WORK TO COMPLETE →
Quote the entries below from the line with "Computed values" through the line with "1. hexagonal LiPd", both ends included, and only those lines.

LISTED RECORDS →
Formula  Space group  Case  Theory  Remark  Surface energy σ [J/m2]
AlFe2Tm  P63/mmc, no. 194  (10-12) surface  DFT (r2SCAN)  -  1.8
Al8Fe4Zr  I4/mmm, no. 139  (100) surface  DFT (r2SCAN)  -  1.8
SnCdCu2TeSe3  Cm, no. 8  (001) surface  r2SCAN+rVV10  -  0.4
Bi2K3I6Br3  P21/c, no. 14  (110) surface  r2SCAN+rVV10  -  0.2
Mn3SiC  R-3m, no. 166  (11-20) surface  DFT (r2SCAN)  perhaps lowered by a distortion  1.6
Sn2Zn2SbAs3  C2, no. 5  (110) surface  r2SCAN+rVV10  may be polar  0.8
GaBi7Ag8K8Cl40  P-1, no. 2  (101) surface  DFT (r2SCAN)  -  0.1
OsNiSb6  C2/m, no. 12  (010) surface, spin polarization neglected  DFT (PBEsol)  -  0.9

---

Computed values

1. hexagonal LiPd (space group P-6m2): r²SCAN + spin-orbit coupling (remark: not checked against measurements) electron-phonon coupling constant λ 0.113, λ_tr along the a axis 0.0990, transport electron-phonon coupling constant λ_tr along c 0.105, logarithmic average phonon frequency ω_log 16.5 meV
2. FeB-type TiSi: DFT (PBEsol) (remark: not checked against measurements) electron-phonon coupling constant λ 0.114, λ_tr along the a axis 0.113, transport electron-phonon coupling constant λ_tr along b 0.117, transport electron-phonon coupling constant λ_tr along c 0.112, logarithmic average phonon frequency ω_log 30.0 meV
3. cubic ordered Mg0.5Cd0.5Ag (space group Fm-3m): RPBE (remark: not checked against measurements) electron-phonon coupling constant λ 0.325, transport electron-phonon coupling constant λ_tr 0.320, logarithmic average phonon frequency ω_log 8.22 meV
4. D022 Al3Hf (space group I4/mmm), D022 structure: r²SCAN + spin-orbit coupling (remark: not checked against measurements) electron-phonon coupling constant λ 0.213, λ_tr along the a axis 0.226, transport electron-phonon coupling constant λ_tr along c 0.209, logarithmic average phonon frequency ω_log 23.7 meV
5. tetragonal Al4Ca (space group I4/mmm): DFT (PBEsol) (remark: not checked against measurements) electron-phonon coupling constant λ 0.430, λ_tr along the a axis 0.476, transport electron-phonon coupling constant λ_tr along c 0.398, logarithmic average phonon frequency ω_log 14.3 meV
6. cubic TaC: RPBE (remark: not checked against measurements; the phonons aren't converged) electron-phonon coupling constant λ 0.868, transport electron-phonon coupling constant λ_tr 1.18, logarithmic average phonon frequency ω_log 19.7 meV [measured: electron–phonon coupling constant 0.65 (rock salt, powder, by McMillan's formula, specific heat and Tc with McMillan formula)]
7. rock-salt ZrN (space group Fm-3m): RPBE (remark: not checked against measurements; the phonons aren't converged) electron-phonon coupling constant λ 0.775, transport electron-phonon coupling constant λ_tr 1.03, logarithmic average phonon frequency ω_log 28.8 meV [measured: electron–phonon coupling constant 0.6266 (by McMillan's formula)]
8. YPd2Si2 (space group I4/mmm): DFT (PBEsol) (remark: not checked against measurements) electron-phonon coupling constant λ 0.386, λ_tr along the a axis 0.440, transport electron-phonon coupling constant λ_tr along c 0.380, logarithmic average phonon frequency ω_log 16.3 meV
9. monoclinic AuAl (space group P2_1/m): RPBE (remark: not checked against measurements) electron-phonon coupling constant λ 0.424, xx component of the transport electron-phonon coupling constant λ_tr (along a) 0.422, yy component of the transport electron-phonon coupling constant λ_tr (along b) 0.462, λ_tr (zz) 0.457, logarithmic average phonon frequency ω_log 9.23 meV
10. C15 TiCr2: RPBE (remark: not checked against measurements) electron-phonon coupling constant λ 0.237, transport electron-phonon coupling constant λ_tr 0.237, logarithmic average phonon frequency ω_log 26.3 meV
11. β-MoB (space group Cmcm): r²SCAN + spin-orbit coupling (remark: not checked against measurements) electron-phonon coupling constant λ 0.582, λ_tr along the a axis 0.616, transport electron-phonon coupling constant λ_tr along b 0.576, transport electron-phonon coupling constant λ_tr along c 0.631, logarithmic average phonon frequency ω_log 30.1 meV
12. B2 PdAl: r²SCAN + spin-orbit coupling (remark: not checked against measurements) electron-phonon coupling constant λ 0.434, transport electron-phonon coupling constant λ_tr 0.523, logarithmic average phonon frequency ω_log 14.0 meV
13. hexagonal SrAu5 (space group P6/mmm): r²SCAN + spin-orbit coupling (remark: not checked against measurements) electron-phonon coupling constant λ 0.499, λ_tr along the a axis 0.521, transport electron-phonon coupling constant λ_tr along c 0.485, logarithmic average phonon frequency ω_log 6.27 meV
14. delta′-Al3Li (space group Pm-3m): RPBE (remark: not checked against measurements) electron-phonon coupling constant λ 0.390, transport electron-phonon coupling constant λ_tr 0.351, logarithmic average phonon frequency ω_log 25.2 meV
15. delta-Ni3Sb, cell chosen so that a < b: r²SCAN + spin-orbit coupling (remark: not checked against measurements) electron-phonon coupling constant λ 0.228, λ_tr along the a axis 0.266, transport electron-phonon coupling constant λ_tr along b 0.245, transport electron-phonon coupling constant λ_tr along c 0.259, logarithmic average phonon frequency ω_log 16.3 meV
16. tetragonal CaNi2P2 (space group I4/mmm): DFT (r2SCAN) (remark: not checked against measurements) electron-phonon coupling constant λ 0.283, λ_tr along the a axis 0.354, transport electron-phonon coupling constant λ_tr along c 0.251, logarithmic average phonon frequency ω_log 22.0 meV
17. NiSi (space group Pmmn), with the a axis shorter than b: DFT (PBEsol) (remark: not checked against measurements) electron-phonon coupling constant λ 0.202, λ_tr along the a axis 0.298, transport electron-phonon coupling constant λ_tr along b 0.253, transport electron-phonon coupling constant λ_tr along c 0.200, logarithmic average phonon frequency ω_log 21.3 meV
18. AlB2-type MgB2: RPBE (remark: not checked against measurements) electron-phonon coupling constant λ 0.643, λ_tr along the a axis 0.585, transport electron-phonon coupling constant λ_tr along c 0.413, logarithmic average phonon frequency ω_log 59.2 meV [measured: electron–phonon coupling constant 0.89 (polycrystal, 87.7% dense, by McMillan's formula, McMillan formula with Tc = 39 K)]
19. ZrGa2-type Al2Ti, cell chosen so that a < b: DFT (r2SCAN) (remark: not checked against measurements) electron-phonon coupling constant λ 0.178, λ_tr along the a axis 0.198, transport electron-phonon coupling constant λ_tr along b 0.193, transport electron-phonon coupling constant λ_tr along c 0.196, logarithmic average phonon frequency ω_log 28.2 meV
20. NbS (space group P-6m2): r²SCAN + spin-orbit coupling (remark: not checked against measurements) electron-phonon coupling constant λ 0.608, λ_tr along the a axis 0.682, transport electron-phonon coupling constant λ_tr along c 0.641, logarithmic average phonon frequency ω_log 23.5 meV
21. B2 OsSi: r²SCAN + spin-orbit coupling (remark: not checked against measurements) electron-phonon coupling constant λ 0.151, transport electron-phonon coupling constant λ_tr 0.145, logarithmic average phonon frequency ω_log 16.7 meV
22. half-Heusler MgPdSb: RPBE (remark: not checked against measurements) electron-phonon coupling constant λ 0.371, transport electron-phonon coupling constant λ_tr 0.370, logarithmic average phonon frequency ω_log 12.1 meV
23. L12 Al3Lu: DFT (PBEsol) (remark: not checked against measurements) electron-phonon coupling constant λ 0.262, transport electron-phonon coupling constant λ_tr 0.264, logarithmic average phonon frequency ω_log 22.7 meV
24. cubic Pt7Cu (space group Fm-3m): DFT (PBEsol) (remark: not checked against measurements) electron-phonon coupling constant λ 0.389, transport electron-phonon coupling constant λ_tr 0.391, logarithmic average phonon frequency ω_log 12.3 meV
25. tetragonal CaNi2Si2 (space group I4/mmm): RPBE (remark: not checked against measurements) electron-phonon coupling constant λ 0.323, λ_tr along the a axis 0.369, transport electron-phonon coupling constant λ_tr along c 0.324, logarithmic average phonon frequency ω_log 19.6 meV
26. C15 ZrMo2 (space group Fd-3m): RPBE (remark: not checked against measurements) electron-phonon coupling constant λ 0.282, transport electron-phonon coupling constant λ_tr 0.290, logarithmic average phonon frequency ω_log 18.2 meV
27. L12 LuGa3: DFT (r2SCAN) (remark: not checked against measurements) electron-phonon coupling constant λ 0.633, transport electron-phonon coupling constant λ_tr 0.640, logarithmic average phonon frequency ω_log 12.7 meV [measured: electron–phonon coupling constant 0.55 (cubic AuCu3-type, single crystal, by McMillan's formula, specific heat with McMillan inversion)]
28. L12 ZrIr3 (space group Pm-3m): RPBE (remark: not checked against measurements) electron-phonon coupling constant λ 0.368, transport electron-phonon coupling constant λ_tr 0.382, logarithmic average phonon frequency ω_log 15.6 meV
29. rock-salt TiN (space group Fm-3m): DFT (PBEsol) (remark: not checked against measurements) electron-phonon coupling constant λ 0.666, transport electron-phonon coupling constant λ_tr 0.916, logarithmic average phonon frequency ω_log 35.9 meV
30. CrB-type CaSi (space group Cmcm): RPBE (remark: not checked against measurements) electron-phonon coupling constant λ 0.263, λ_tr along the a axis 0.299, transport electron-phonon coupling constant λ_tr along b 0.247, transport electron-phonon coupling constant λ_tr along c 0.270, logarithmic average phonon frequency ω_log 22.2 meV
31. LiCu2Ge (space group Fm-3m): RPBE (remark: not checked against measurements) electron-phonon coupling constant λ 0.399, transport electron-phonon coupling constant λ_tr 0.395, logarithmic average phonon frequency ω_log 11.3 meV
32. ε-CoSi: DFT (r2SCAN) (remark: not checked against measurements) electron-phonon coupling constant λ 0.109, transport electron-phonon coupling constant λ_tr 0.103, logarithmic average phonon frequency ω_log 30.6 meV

...

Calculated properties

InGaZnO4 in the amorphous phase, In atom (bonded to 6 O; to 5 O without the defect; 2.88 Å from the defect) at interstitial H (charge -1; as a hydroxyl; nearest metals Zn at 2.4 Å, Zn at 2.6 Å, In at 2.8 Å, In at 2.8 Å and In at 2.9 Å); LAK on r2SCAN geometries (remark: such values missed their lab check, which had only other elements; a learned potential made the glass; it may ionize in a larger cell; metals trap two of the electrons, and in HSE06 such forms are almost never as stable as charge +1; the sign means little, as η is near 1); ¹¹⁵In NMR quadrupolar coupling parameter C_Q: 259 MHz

RESPONSE →
Computed values

1. hexagonal LiPd (space group P-6m2): r²SCAN + spin-orbit coupling (remark: not checked against measurements) electron-phonon coupling constant λ 0.113, λ_tr along the a axis 0.0990, transport electron-phonon coupling constant λ_tr along c 0.105, logarithmic average phonon frequency ω_log 16.5 meV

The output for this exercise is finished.